Breakout Games provide strategy adventures through escape rooms
The life-sized escape challenges are located near Sears at The Parks Mall
In the age of escapism, people are always looking for some excitement in their lives.
For Mike Hilton, that search for thrills is right up his alley.
Hilton is the general manager of Breakout Games of Arlington, which is tucked away in the Sears wing of The Parks Mall.
The company features escape room-styled strategy games, which usually are played by groups of friends looking for fun, or by companies as a team-building exercise.
“A lot of people come here to have fun,” Hilton said. “But the games are tough, and a lot harder than they realize. About 70 percent of our game players are private groups, and about 30 percent from companies.”

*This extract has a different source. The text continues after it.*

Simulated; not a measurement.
{"formula": "NdRh2B2C", "space_group": "I4/mmm", "property": "surface energy and work function", "of": {"face": "(1 0 1)", "terminations": ["Rh, with B at 0.38 Å beneath it as cut", "Nd, with Rh at 0.90 Å beneath it as cut"]}, "method": {"name": "r²SCAN on a slab", "program": "our DFT code", "known_error": "In our r²SCAN tests, work functions were 0.2 eV too low on average and up to 0.7 (37 faces of 16 crystals), and five elements' mean surface energies within 21% of measurement; compounds' are untested."}, "notes": ["The surface stress is rough: in our test on one face of a metal, it went from 0.8 to 1.9 N/m with the mesh and the thickness.", "The cut breaks 19.0 Nd–Rh (3.21 Å), 9.5 Nd–C (2.72 Å), 9.5 Rh–B (2.20 Å), 9.5 Rh–Rh (2.72 Å) and 4.7 Nd–Nd (3.84 Å) bonds per nm², besides 23.7 Nd–B (3.10 to 3.65 Å) contacts, for the two new faces together.", "The slab's two sides differ, so its energy and stress are their means, and any pair of numbers is in the order of the terminations.", "The slab is bare and stoichiometric. A learned potential (PET-OMat) chose its cut and starting positions, from which r²SCAN relaxed it, with its middle held. A reconstruction may have been missed, and no other thickness was tried.", "The remaining notes are on the crystal's structure and ground state.", "Nd is calculated as trivalent, with its 4f electrons held in the core, so their moment and levels are left out. Its PAW file is pslibrary's, regenerated with an added f projector that was set by agreement with VASP."], "values": {"mean_surface_energy_J_per_m2": 2.21, "work_function_eV": [4.65, 2.75], "mean_tensile_surface_stress_averaged_over_directions_N_per_m": 1.5, "outer_atoms_move_out_from_slab_middle_A": [{"Rh": -0.14}, {"Nd": -0.29}]}, "structure": {"cell": {"a": 3.842, "c": 10.289}, "sites": [["Nd", "2a", 0, 0, 0], ["Rh", "4d", 0, 0.5, 0.25], ["B", "4e", 0, 0, 0.3543], ["C", "2b", 0, 0, 0.5]], "relaxed_in": "r²SCAN", "starting_structure": "a calculated one from the Materials Project", "slab": {"atoms": 24, "thickness_A": 14.4, "surface_cell": {"a": 3.84, "b": 5.82, "gamma": 109.3}}}, "ground_state": {"method": "r²SCAN", "program": "our DFT code", "energy_above_hull_meV_per_atom": 0, "magnetic_order_without_4f_moments": "none"}, "notes_on_the_results": {"notes": ["Another cut of this face gives 2.03 J/m²."]}, "run_times": {"this_property": ["The learned potential PET-OMat, first guess at the structure, which DFT may not use (6 atoms): 11 s on 4 vCPUs (AMD EPYC).", "The learned potential PET-OMat, screening and relaxations of candidate slabs, 3 runs (at most 112 atoms): from 41 s (1 face) to 4.6 min (12 faces) on 16 vCPUs, summing to 6.2 min.", "Our DFT code, r²SCAN relaxation in a fixed cell, 4 runs (cell with vacuum): from 16 s (18 atoms, 100 k-points, 5 steps) to 58 s (48 atoms, 35 k-points, 6 steps) on 16 vCPUs (AMD EPYC), summing to 2.3 min.", "Our DFT code, r²SCAN single point, 5 runs: from 20 s (18 atoms, 225 k-points, cell with vacuum) to 86 s (48 atoms, 80 k-points, cell with vacuum) on 16 vCPUs (AMD EPYC), summing to 4.1 min.", "Our DFT code, r²SCAN single point, 3 runs (6 atoms): from 51 s (2,925 k-points) to 77 s (2,700 k-points) on 4 vCPUs (AMD EPYC), summing to 3.2 min.", "Together these used 3.6 vCPU-hours.", "These runs were for 4 cuts of its faces together."]}}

The role-playing games involve a mystery that must be solved, and a predicament that must be overcome. All of this must be accomplished in 60 minutes. It’s a real test of the ingenuity and problem-solving abilities of the players.
Hilton has been with the company for two years, and during that time has worked in Lexington, Ky., Orange Beach, Ala., Plano, and last March was assigned to Arlington. He is also a regional manager for the company, responsible for the Minneapolis, Des Moines, Oklahoma City and Milwaukee stores.
Currently, there are five games played in the rooms, with teams of roughly eight players each. Each player pays an entrance fee of $26.99 to play.
The games are called Operation Casino, Island Escape, Museum Heist, The Kidnapping and Hostage – all of which are more realistic than people imagine.
Operation Casino is a game where players are sent to the Casino room to collect clues and discover the alias of a missing agent -- and avoid the syndicate responsible for them being missing. Island Escape involves a trip to – and an escape from -- a tropical island with an active volcano about to erupt.
Museum Heist tests players ability to break into an art thief’s house to retrieve stolen art, while The Kidnapping actually involves players being held captive and having to rely on their wits to escape before the kidnapper returns.
Hostage puts the players on a hijacked airplane, handcuffed to other passengers. They must free themselves and foil the plan.
With people today looking for more enjoyment, real or staged, Breakout is providing that opportunity, with Hilton’s team having as much fun as the players.
“It’s one of the best jobs I’ve ever had,” said Game Master Hannah Powell, who has been with the store almost a year. “My favorite thing is working with the customers and [making] sure they’re having fun.”
The players’ fun has ranged from a group playing Island Escape and dressing up as the characters like those on Gilligan’s Island, to Grandparents, who claim to only be watching, not playing, but winding up on their knees to assemble a map.
“They really get into it,” Hilton said. “It makes it more fun, and I wish more people would do that.”
Powell says the games generally last from 45 minutes to the 60-minute limit. To her recollection, the record for winning a game is 37 minutes.
it’s easy to get overly involved in any role-playing game, but Hilton advises his players not to overthink the games.
“It’s easy to get carried away in these games,” he said. “It’s not as complicated as they think.”
The game also makes believers out of players who arrive overconfident and get a taste of reality.
“We have lots of professors, teachers and students who play our games,” Powell said. “They’re usually surprised at how much education they have to use.”